Then I went ahead and wrote my usual checks to the one or two charities to which I normally contribute.

I don’t know whether my little notes will have the desired effect. I do know that my explosion did not make me feel much better, although I try to console myself with the thought that if my strategy works I will be helping to save a tree, or at least a twig. But what about the endangered birds, starving children, desperate mothers, wounded soldiers, and the rest of suffering creaturedom? And if I decide to send money to feed the child, by what criterion can I ignore the woman, the soldier, or the bird?

Clearly, taking literally Jesus’ advice to sell all I have and give it to the poor would create more problems than it would solve. How much to give, and to whom, is an unanswerable question. The perennial low-grade guilt that thrums at the edge of my consciousness is the price I must pay for the privileges bestowed on me by the universe through no merits of my own. And when that same universe deals me the occasional blow, I am reminded that I too am a part of suffering creaturedom, as fragile and vulnerable as the bird et al. And that awareness, far more than unsolicited gifts and pathetic entreaties, deepens my compassion for my fellow beings, and keeps self-pity at bay.

8 Responses

  1. It must work to some extent, or they wouldn’t keep doing it.

    Maybe some people are guilted into sending a few bucks. I am not.

    I go by the Post Office statement that anything I get that I did NOT request is mine to use a I please – and I use the calendars if I need one.

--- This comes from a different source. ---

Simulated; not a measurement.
{"formula": "Mn3TiO8", "space_group": "P6_3mc", "property": "dielectric response", "method": {"name": "r²SCAN+U (U = 1.7 eV on Mn and 1.4 eV on Ti) finite displacements for the vibrations and the Born charges, by forces and Berry phases, and HSE06 perturbation theory for the electronic permittivity, at 0 K, in its magnetic order", "program": "dft", "known_error": "In our tests of this method on magnetic insulators in which HSE06 gave a value, most of them with a U, the electronic permittivity was typically 5% from the measured one (12 crystals, whose mean errors reached 10%), and the static one typically 7% (15, many measured at room temperature, whose mean errors reached 21%)."}, "notes": ["Perturbation theory here doesn't take r²SCAN with spin, so the electronic permittivity is HSE06's, on the same structure.", "The indices and the reflectance, at normal incidence, hold well below the gap and above the vibrations, and the polarisability is by Clausius and Mossotti's relation. A single permittivity is a mean over directions, and the single index and the reflectance follow from the mean electronic permittivity. The principal indices are listed lowest first, and the birefringence is their spread.", "Tensors have x along a and y in the plane of a and b, and a Born tensor is that of the atom at its site's listed position, with a row for each direction of the field. An element's sites are numbered in the structure's order.", "The listed frequencies are harmonic, at Γ and transverse, with each degenerate set given once. Stability away from Γ wasn't calculated.", "The static permittivity is for a cell that keeps its shape, so it leaves out any part from a piezoelectric strain.", "The remaining notes are on the crystal's structure and ground state.", "In our tests on oxides, the gap in r²SCAN with a U missed measured ones by 0.5 eV on average, and was about as often too wide as too narrow.", "r²SCAN+U can choose the wrong magnetic order, or give one to a crystal that really has none."], "caution": "The crystal's structure or ground state is in some doubt; see the notes after the results.", "structure": {"cell": {"a": 5.686, "c": 8.936}, "sites": [["Mn", "6c", 0.1681, 0.8319, 0], ["Ti", "2b", "1/3", "2/3", 0.2821], ["O", "2a", 0, 0, 0.1032], ["O", "2b", "1/3", "2/3", 0.8908], ["O", "6c", 0.1653, 0.8347, 0.3874], ["O", "6c", 0.4805, 0.5195, 0.1206]], "relaxed_in": "r²SCAN+U (U = 1.7 eV on Mn and 1.4 eV on Ti)", "starting_structure": "a calculated one from the Alexandria database"}, "values": {"static_permittivity": 18.8, "electronic_permittivity": 6.27, "ionic_permittivity": 12.5, "refractive_index": 2.5, "principal_refractive_indices": [2.297, 2.602, 2.602], "birefringence": 0.305, "reflectance_below_the_gap": 0.184, "electronic_polarisability_Å3_per_formula_unit": 19.0, "static_permittivity_tensor": [[18.1, 0, 0], [0, 18.1, 0], [0, 0, 20.1]], "electronic_permittivity_tensor": [[6.77, 0, 0], [0, 6.77, 0], [0, 0, 5.28]], "born_charges_e": [{"site": "Mn", "mean": 4.26, "tensor": [[5.77, -1.02, 0.77], [-1.02, 4.59, -0.44], [1.12, -0.65, 2.42]]}, {"site": "Ti", "mean": 5.78, "tensor": [[4.58, 0, 0], [0, 4.58, 0], [0, 0, 8.19]]}, {"site": "O1", "mean": -2.29, "tensor": [[-3.13, 0, 0], [0, -3.13, 0], [0, 0, -0.61]]}, {"site": "O2", "mean": -1.99, "tensor": [[-2.64, 0, 0], [0, -2.64, 0], [0, 0, -0.7]]}, {"site": "O3", "mean": -2.76, "tensor": [[-2.89, -0.15, 1.28], [-0.15, -3.07, -0.74], [1.67, -0.97, -2.33]]}, {"site": "O4", "mean": -2.0, "tensor": [[-1.41, -0.68, 0.23], [-0.68, -2.19, -0.14], [0.38, -0.22, -2.39]]}], "infrared_active_frequencies_cm-1": [226, 276, 284, 318, 386, 389, 405, 457, 487, 495, 500, 519, 536, 538, 584, 625, 634, 647, 724], "permittivity_that_each_adds": [0.06, 0.01, 3.81, 0.02, 0.74, 0.05, 3.32, 2.07, 0.23, 0.66, 0.71, 0.05, 0.0, 0.01, 0.43, 0.06, 0.13, 0.0, 0.11], "other_optical_frequencies_cm-1": [100, 188, 193, 195, 201, 240, 292, 334, 381, 390, 419, 431, 437, 456, 467, 472, 497, 501, 517, 523, 534, 589, 609, 636, 641, 662, 789], "highest_polar_longitudinal_frequency_cm-1": 796}, "ground_state": {"method": "r²SCAN+U", "program": "dft", "energy_above_hull_meV_per_atom": 49, "magnetic_order": "ferromagnetic"}, "notes_on_the_results": {"notes": ["Of the 12.5 that the ions add to the mean permittivity, 3.81 comes from the vibration at 284 cm⁻¹ (kinetic energy 74% Ti and 17% O), 3.32 from that at 405 cm⁻¹ (73% O and 25% Mn) and 2.07 from that at 457 cm⁻¹ (87% O and 13% Mn). The polar vibrations' mean frequency, weighted by what each adds and taken over inverse squares, is 368 cm⁻¹.", "The lowest optical vibration's kinetic energy is 56% Mn, 28% O and 16% Ti, and the highest one's 87% O.", "For comparison, the crystal was relaxed again and calculated wholly in PBEsol, with a U of 3.9 eV on Mn. Its volume there is 0.1% larger. Its gap on the k-mesh is then 1.58 eV. That gives a mean electronic permittivity of 7.66 and a static one of 19.0, with the lowest vibration at 95 cm⁻¹. That relaxation, and any run in PBEsol with phonons or Berry phases, count in this record's times, but not in its values.", "The remaining notes are on the crystal's structure and ground state.", "Learned potentials relaxed some other structures of this formula and put them higher, and DFT didn't calculate them, so one may still be lower."]}, "run_times": {"this_property": ["r²SCAN+U finite-difference Γ-point phonons with their ground state (24 atoms, 75 k-points, spin-polarised): 5.6 min on 16 vCPUs (Intel Xeon).", "r²SCAN+U single point with Berry-phase polarisation (24 atoms, 100 k-points, spin-polarised): 45 s on 4 vCPUs (Intel Xeon).", "r²SCAN+U single point with Berry-phase polarisation, 18 runs (24 atoms, 100 k-points, spin-polarised): 12 to 61 s each on 16 vCPUs, summing to 10 min.", "HSE06 single point (24 atoms, 18 k-points, spin-polarised): 48 s on 16 vCPUs (Intel Xeon).", "HSE06 DFPT permittivity and Born charges with their ground state (24 atoms, 18 k-points, further k-points of its own for the field's response, spin-polarised): 5.2 min on 32 vCPUs (Intel Xeon).", "PBEsol+U single point, 2 runs (24 atoms, spin-polarised): 17 s (48 k-points) and 31 s (245 k-points) on 4 vCPUs (AMD EPYC).", "PBEsol+U relaxation (24 atoms, 48 k-points, spin-polarised, 7 steps): 25 s on 4 vCPUs (AMD EPYC).", "PBEsol+U single point with band energies, 2 runs (24 atoms, 245 k-points, spin-polarised): 17 s (bands at 17 k-points) and 24 s (bands at 50 k-points) on 16 vCPUs (AMD EPYC).", "PBEsol+U DFPT Γ-point phonons, permittivity and Born charges with their ground state (24 atoms, 75 k-points, further k-points of its own for the field's response, spin-polarised): 4.3 min on 16 vCPUs (Intel Xeon).", "Together these used 8.8 vCPU-hours."]}}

    I tried sending them notes. I even tried sending notes to the charities we DO support telling them we would stop sending our contribution if they didn’t stop sending things – not the slightest effect.

    I gave up, grab anything I want, recycle or trash without the slightest qualm: they started it, I went above and beyond to try to stop them unsuccessfully, I’m not participating.

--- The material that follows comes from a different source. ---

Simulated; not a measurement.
{"formula": "C6H8MnO4", "space_group": "C2/c", "property": "magnetic ordering temperature, exchange couplings and magnons", "method": {"name": "r²SCAN+rVV10 fit to collinear orders' energies, with a classical Monte Carlo", "program": "The DFT code and UppASD 6.0.2", "known_error": "On insulators in our tests, it came within a quarter of the measured ordering temperature for 8 of 17, and was mostly too high."}, "notes": ["The couplings are from the energies of collinear orders, with the relaxed crystal held. 10 runs were made, in cells of up to 76 atoms. The k-meshes have 12 to 24 points.", "The Curie–Weiss temperature is much rougher than an ordering temperature, and can have the wrong sign where couplings compete.", "A coupling's neighbours are the number of such pairs that an atom of its first site has, on average.", "With the same couplings, quantum spins S would have mean-field and Curie–Weiss temperatures (S + 1)/S times as large as these classical ones.", "For Cr, Mn, Fe and Ni, r²SCAN's couplings are about 1.2 to 2.2 times too strong (judging by Alaei et al., arXiv:2504.15764). Classical spins order too low, which partly hides that in the temperature.", "The remaining notes are on the crystal's structure and ground state.", "Without a U, the gap in r²SCAN+rVV10 of a compound with moments on an open d shell can be several times too narrow.", "r²SCAN+rVV10 can choose the wrong magnetic order, or give one to a crystal that really has none."], "caution": "Some of these results are doubtful; see the notes after them.", "values": {"neel_temperature_K": null, "mean_field_temperature_K": 173, "curie_weiss_temperature_K": -223, "model_keeps_the_order": true, "magnon_bandwidth_meV": 15, "fastest_magnon_speed_km_per_s": 5.3, "mean_spins_with_what_they_induce_μB": {"Mn": 5.0}, "chief_couplings": [{"pair": "Mn–Mn", "distance_Å": 2.98, "neighbours": 2, "spins": "opposed", "J_meV": -25.6}, {"pair": "Mn–Mn", "distance_Å": 4.81, "neighbours": 2, "spins": "parallel", "J_meV": -3.2}]}, "structure": {"cell": {"a": 13.629, "b": 11.492, "c": 4.813, "beta": 108.81}, "sites": [["Mn", "4e", 0, 0.0762, 0.25], ["H", "8f", 0.0836, 0.3465, 0.1452], ["H", "8f", 0.1204, 0.3968, 0.8443], ["H", "8f", 0.2029, 0.4196, 0.2097], ["H", "8f", 0.2296, 0.2041, 0.2738], ["C", "8f", 0.1271, 0.1589, 0.8539], ["C", "8f", 0.149, 0.3585, 0.0635], ["C", "8f", 0.2032, 0.2425, 0.0546], ["O", "8f", 0.0987, 0.0708, 0.9711], ["O", "8f", 0.0957, 0.1801, 0.5837]], "relaxed_in": "r²SCAN+rVV10", "starting_structure": "a measured one from the Crystallography Open Database"}, "ground_state": {"method": "r²SCAN+rVV10", "program": "dft", "energy_above_hull_meV_per_atom": 103, "magnetic_order": "antiferromagnetic"}, "notes_on_the_results": {"notes": ["They are fitted to E = −Σ J e·e over pairs of unit vectors, so a positive J favours parallel spins. There are 3 couplings, out to 7.6 Å, which take in those of longer bonds. Of the couplings, 1 is too small to tell from none, and taken as none. The fit has no separate term for one bond within that reach. The fit misses the energies by 0.08 meV per spin, where those energies span 51 meV per spin.", "All of one atom's couplings add up to: Mn +44.7 meV. In such a sum each counts as positive where it favours this order. In the model, parallel spins lie 51 meV per spin above this order, with the structure held.", "In the model this order is stable against every small turn, so no spiral, canting or other order lies lower.", "In a classical Monte Carlo (UppASD) it orders at 4.8 K, against 173 K in mean field. Its couplings of over a twentieth of the strongest join the spins only into chains. The Monte Carlo's figure then rests on what little holds the order together, and on the shape of the sample that was simulated, so it isn't given as a value. Whether and where the real crystal orders would also depend on quantum fluctuations and on the anisotropy, which is left out.", "The magnons are from linear spin-wave theory without anisotropy. The long waves' speed in the slowest direction couldn't be settled."]}, "run_times": {"this_property": ["r²SCAN+rVV10 single point, 10 runs (spin-polarised): from 9 s (38 atoms, 24 k-points) to 22 s (76 atoms, 18 k-points) on 16 vCPUs (AMD EPYC), summing to 2.6 min.", "UppASD, classical Heisenberg Monte Carlo temperature scan with the model's ground state and spin waves (2 spins and 4 couplings per cell, supercells of some thousands of spins): 45 s on 16 vCPUs (AMD EPYC).", "Together these used 54 vCPU-minutes."]}}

    IF given the chance (they insist on CALLING to thank us or to try to solicit larger gifts), I normally don’t pick up strange numbers, but sometimes one will leak through, I will tell them to take me off their lists. But the guilt I don’t accept, and don’t even feel bad about it.

    Stop worrying – they know exactly what they’re doing, often have no other source of funds so they pay a major percentage of what is donated on the ‘service’ that does the actual sending, and they won’t stop. Stupid, wasteful, and not my problem. Americans!

      1. I don’t think one has ever worked – at the receiving end, they just dump my complaint, and the amount of trash doesn’t diminish.

        Even from the charities we have carefully chosen to support. It galls – but I can’t waste any more time on it, and we haven’t decided – yet! – to dump THEM. It may happen.

        One person – against a system which must work somewhat. You’ll have to decide for yourself each charity. But dump the guilt. Most people don’t even bother to try to stem the avalanche.

  2. It makes no sense to toss/recycle perfectly good notepads. Think of it as saving the life of another small tree by using an already dead one. And I wouldn’t waste a second of guilt on using postage-paid envelopes to ask to have your name removed. If it works, you’re saving them money. If they ignore your request, as they often do mine, it’s their problem. I ALWAYS use postage-paid envelopes to send back request forms. Sometimes they’re still addressed to my dead mother. I TELL them she’s been dead 6 months, a year, 18 months, and to please stop–and sometimes I write “AGHHH!!!”–but it’s extraordinary how infrequently some organizations pay any attention.

    1. I have had better (though not complete) luck stopping catalogs by calling them on the phone. But the charities are unremitting. I’d love to know what psychological principles they’re making use of, and if they ever hit diminishing returns.

  3. These unsolicited gifts make me CRAZY, especially if it’s someone I want to support, because it makes me not want to support them any longer. I seriously look at these things and think, THIS is where my money goes? Well, forget it, then.